I put the beginning of the decline of Melbourne and the rise of Sydney at a much earlier time than the eighties. After reading the excellent Tyranny of Distance by Geoffrey Blainey, I believe the decline started with the jet age in the fifties and sixties.

When the only means of getting to the Old World was by ship, the standard route was a kind of curved line that ran from Blighty to Melbourne, via the Southern Ocean. That was the closest to a straight line between the points. Taking that route, Sydney was an extra few days by ship, and until the automobile age it took a similar time overland. Since the first port of call for goods, migrants and visitors was Melbourne, the city inevitably became Australia’s most important.
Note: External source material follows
DFT results

1. rutile titanium dioxide (space group P4_2/mnm, No. 136), Ga at the Ti position (GaTi): HSE (remark: sensitive to the host's soft mode) donor level (0/+) above E_v 0.26 eV, donor ionization energy (0/+) 3.12 eV, acceptor ionization energy (-/0) 0.29 eV, acceptor level (-/0) below E_c 3.09 eV
2. lutetium pyrogermanate (space group P-1, No. 2), O monovacancy (VO), on the 2i (0.04, 0.9, 0.64) site: r2SCAN with HSE06 band edges (remark: further charges may be stable) transition level (0/2+) above E_v 3.22 eV, transition level (0/2+) below E_c 2.09 eV
3. BiGaIn2S6 (space group P2_1/m, No. 11), Bi monovacancy (VBi): HSE (remark: further charges may be stable) transition level (+/3+) above E_v 0.34 eV, transition level (+/3+) below E_c 2.38 eV, transition level (-/+) above E_v 1.51 eV, transition level (-/+) below E_c 1.21 eV, transition level (3-/-) above E_v 1.51 eV, transition level (3-/-) below E_c 1.21 eV
4. Ba3O9Te2 (space group P6_3/mmc, No. 194), As at the Te position (AsTe): r2SCAN with HSE06 band edges acceptor ionization energy (-/0) 1.55 eV, acceptor level (-/0) below E_c 2.95 eV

But since the fifties, the importance of sea travel, particularly for migrants and visitors, declined as jet aircraft became the preferred means of international travel. Sydney is closer to the rest of the world as the crow (or the jet) flies, so it became a more natural choice as first port of call. The first mover advantage in the jet age lifted Sydney above Melbourne.

I’m not a historian, but I believe there is a view out there that the 1956 Melbourne Olympics was the high point of the city, and from that point Sydney started to lift and take over. This concides well with the dawn of the jet age.

One potential hole in my theory is why Sydney flourished rather than Brisbane or Darwin. I would guess that a preferred first port of call must have a critical mass to begin with, an argument that’s supported by the fact that Melbourne was the preferred first port over Perth and Adelaide, even though both are closer to Blighty by ship than Melbourne.